------ EXTRACT TO READ

General Mods??

I like the yosh r77 titanium exhaust and will probably go with that once I dig into my wallet. Did you notice a big difference when you switched out the forks to the R1 forks?
 
The full yosh R77 system can give a nice midrange boost in addition to gains at the top end. The stock header is a compromise design to fit the cat so even gutting it and installing a slipon will not net the same results (softer midrange) than switching to the full system. "Titanium" is simply the material choice for the can (Stainless and Carbon Fiber are also options). Switching to the full Yosh is something like a 15lb weight reduction over stock.

Keep in mind that changing the exhaust system should be done along with altering the fueling (PCIII or PCV) and intake (flies, filter, airbox mod) in order to achieve proper gains.
You may want to hold off at least some of the mods (FCE, Flies, Ignition module) until Ivan gets his ECU service sorted out. It should eliminate the need for the FCE and IM and may or may not work best with stock flies.

The R1 forks have the benefits of compression and rebound adjustability in both forks while the stockers are a cheaper less sophisticated design. They (the R1s) are also about 1cm shorter. Overall effect is to quicken steering with a more settled overall front end feel. The 6 pot radial calipers (and radial design master cylinder) provide 1 finger braking that is very easy to modulate. Its a nice upgrade for sure but look towards improving the rear shock first as the stock piece is truly sh*t.

Have fun!
 
Crikey! YES THE BIKE IS RESTRICTED IN LOWER GEARS. It is a combination of timing and secondary throttle plate control.

Stock bike makes about 125hp at the crank. A "full package" bike (see my signature for the mods) will make close to 150hp. I

Well in Europe I found lots of Dynocharts of stock bike pulling 150 HP. Here in the US the bikes seem to perform less, maybe the ethanol in the fuel?
 
Ok, so if I just add the R77 system to the bike I am not going to harm it in any way am I, I am assuming I will have to buy the servo delete thingy too haha. I would just like to get the new exhaust on and build up from there, the stock can is just so ugly and I don't want to just get a slip on since I can afford an entire system and plan bigger mods from here on out. I am literally minutes from ordering the full exhaust lol.
 
The full exhaust will not harm the bike ;). However a PCV is needed to get the full performance from it.
The servo eliminator is not needed, just leave the motor in and only remove the cables.
 
Just ordered the R77 full exhaust with carbon can/tip. I think it will look good on my grey/black bike. Should be at my house by the time I get off the Slope, still got a month and a half waiting for Alaska to thaw out before I can ride anyways haha. Maybe halfway through the season I will add a PCV and other little bits to get some more power throughout this riding season so I don't add 20 hp right off the bat and have to relearn how to ride the monster right off the bat haha
 
Well in Europe I found lots of Dynocharts of stock bike pulling 150 HP. Here in the US the bikes seem to perform less, maybe the ethanol in the fuel?

I can just about guarantee you that the European bikes make essentially the same power as the US bikes. Can you link those dyno charts? . . ..Dyno's vary significantly (even the same model dyno) as do the conditions under which the tests are made. That said, it would be a have to be a ridiculously high reading dyno that shows a stock FZ1 with its corked up dual cat exhaust making anywhere close to 150hp at the rear wheel. Regardless, the difference in power output (and the quality of that output) between a stock bike and a "full package" machine is very significant. These bikes respond amazingly well to the proper mods whether they are in the US or Europe.

------------

### [THE TASK]
Using the forum thread on motorcycle mods, explain in one to three sentences why gutting the stock header and adding a slipon is said to fall short of the full Yosh R77 system.

------ SUPPLIED DATA

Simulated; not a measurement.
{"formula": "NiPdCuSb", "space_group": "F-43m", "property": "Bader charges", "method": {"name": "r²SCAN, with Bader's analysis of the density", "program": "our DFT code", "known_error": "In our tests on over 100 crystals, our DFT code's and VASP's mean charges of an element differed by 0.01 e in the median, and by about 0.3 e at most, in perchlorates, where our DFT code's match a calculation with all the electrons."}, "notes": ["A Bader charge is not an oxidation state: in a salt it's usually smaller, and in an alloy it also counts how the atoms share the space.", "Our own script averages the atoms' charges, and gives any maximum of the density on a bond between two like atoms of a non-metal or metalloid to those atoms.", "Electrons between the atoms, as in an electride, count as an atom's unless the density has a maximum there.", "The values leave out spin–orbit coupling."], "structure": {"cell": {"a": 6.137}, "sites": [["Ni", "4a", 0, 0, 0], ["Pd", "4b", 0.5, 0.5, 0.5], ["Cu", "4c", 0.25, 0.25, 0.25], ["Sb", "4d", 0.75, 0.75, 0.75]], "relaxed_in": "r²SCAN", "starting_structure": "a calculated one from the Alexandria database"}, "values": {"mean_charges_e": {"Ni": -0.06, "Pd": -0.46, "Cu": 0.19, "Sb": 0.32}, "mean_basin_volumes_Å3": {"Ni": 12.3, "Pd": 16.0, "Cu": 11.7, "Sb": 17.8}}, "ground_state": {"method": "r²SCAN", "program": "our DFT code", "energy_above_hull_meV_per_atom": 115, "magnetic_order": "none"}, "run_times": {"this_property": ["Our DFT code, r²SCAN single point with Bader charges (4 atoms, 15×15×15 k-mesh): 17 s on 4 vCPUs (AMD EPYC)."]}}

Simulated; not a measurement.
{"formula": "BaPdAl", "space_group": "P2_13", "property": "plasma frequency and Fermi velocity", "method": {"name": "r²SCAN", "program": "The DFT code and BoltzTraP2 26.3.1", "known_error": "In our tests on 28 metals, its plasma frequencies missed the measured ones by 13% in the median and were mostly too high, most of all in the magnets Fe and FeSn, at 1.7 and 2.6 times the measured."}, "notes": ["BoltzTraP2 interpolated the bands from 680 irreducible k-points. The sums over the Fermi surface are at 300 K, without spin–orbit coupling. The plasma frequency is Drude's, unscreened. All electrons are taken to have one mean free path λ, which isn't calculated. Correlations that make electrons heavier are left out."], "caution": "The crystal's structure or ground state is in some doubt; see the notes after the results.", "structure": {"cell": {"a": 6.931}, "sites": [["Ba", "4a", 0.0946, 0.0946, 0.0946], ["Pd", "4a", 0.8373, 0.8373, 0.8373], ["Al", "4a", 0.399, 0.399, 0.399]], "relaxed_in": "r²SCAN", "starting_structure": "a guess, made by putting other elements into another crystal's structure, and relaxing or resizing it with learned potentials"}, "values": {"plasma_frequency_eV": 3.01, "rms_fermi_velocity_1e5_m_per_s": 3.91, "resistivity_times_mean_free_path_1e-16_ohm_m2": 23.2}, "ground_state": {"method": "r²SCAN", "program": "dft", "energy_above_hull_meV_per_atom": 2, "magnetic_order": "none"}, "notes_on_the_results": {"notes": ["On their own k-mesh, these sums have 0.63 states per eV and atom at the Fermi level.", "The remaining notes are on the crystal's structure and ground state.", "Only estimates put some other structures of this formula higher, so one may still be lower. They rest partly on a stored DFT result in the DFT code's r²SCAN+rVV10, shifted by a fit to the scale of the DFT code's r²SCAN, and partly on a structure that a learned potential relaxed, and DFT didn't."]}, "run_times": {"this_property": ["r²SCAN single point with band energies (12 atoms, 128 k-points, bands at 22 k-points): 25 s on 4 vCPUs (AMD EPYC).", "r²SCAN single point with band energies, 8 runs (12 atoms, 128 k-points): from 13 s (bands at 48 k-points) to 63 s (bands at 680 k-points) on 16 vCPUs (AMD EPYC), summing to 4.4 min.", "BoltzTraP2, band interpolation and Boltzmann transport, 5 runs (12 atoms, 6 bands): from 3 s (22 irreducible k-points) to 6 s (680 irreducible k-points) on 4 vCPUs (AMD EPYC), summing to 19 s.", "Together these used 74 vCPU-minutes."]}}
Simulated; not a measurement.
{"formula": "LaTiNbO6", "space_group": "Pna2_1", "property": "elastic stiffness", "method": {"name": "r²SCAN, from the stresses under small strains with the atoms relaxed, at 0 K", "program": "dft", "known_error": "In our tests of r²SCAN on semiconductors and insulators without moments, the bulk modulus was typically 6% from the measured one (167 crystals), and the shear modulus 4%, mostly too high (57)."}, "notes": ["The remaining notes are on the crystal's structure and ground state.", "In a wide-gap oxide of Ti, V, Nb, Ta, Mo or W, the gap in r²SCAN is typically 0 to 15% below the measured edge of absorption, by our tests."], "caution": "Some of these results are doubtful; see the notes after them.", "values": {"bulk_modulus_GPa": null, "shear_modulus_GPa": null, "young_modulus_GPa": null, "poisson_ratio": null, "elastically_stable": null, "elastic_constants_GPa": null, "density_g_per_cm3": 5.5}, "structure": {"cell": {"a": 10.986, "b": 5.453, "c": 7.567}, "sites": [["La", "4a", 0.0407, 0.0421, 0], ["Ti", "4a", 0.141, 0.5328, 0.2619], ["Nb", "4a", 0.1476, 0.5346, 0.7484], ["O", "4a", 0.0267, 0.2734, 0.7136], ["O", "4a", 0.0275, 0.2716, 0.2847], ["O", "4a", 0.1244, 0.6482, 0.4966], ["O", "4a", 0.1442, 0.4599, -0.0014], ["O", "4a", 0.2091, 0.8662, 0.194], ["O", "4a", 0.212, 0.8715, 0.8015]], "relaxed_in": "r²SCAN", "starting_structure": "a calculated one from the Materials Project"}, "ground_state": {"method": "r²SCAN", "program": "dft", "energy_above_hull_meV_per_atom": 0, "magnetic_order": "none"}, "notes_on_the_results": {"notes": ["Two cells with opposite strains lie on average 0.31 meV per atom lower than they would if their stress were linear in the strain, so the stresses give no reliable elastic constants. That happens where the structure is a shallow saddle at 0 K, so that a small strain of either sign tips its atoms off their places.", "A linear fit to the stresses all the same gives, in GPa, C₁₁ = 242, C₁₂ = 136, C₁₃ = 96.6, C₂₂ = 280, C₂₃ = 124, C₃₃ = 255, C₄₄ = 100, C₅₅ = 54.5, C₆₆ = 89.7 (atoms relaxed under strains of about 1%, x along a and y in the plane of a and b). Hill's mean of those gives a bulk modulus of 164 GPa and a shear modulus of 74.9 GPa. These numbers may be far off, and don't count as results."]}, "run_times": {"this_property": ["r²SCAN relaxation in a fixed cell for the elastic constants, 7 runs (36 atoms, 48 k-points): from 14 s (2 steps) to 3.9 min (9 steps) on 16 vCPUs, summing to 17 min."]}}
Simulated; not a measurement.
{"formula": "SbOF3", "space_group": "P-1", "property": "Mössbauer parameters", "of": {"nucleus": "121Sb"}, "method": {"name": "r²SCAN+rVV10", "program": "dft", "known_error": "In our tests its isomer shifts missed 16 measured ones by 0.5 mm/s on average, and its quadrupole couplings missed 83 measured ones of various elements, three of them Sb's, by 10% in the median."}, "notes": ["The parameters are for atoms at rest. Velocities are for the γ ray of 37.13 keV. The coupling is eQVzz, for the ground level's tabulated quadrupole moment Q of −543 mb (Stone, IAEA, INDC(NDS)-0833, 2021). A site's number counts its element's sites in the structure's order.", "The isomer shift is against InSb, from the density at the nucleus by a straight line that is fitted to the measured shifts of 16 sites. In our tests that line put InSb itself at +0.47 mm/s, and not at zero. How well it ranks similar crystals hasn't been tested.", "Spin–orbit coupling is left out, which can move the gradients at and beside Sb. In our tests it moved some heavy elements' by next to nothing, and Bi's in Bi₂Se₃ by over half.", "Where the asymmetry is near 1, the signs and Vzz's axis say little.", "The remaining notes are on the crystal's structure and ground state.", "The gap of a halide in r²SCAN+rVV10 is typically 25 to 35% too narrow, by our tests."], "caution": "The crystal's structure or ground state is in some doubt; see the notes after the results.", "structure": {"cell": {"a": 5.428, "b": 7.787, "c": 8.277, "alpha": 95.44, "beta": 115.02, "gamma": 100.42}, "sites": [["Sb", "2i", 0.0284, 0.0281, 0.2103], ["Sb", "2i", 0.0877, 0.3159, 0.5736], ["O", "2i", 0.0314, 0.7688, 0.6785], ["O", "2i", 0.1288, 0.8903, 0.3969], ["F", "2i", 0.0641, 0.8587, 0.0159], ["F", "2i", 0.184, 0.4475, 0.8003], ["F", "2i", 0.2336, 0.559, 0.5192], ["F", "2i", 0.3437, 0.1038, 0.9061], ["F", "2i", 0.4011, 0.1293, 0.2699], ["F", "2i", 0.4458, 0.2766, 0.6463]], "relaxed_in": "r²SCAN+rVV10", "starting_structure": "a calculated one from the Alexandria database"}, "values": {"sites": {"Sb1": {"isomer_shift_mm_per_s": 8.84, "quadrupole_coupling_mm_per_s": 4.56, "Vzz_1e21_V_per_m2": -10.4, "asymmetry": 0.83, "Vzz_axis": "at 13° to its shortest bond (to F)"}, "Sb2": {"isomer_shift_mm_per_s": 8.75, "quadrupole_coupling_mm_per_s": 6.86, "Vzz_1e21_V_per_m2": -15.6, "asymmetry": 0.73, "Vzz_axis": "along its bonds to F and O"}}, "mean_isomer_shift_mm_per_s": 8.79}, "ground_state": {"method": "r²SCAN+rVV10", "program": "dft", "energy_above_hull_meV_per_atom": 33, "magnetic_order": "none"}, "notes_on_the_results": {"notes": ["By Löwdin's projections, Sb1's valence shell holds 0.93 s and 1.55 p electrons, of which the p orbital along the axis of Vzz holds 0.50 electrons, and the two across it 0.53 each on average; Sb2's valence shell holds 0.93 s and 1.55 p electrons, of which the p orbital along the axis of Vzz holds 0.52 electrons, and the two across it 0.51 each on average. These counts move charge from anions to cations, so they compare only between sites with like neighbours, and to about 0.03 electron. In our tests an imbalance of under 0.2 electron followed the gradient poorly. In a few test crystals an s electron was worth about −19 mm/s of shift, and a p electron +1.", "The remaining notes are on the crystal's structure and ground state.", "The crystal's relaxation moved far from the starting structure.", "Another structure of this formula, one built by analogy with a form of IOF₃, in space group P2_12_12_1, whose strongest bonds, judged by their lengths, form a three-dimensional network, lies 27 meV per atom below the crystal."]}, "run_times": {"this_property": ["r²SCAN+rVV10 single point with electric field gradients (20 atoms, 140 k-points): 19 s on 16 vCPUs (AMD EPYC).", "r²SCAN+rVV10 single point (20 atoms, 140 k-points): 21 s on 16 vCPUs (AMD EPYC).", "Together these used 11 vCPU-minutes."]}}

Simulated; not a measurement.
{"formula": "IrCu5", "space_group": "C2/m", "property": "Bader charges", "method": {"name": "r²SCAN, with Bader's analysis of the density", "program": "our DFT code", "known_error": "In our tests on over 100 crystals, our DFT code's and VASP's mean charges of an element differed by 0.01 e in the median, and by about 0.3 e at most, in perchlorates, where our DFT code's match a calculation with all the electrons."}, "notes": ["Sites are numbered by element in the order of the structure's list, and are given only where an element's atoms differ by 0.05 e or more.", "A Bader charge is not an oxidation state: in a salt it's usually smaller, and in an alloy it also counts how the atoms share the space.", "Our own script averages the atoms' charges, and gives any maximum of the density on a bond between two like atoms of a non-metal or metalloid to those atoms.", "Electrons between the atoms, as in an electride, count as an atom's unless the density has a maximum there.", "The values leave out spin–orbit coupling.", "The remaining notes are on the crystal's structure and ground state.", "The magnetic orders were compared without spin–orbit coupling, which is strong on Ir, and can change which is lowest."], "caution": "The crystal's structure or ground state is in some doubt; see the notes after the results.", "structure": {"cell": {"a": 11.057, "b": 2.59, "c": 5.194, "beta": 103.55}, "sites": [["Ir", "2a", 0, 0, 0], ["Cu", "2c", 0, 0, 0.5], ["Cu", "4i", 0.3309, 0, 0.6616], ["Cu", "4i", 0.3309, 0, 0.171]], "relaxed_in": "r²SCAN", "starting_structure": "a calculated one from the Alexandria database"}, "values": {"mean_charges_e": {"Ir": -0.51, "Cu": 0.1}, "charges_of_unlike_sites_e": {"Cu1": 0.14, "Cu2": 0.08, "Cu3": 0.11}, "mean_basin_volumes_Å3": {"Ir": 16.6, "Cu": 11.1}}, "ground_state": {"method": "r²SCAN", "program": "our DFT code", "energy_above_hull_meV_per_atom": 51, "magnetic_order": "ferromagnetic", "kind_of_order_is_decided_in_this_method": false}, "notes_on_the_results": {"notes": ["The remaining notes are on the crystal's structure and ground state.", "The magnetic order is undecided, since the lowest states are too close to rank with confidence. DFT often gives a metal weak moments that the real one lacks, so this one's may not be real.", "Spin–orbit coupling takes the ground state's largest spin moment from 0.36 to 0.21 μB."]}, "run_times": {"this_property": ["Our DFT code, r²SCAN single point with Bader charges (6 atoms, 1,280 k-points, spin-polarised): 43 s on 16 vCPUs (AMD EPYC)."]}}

------------

### [ANSWER SPACE]
The stock header is a compromise design made to fit the cat. Even when it is gutted and paired with a slipon, it gives a softer midrange than the full system.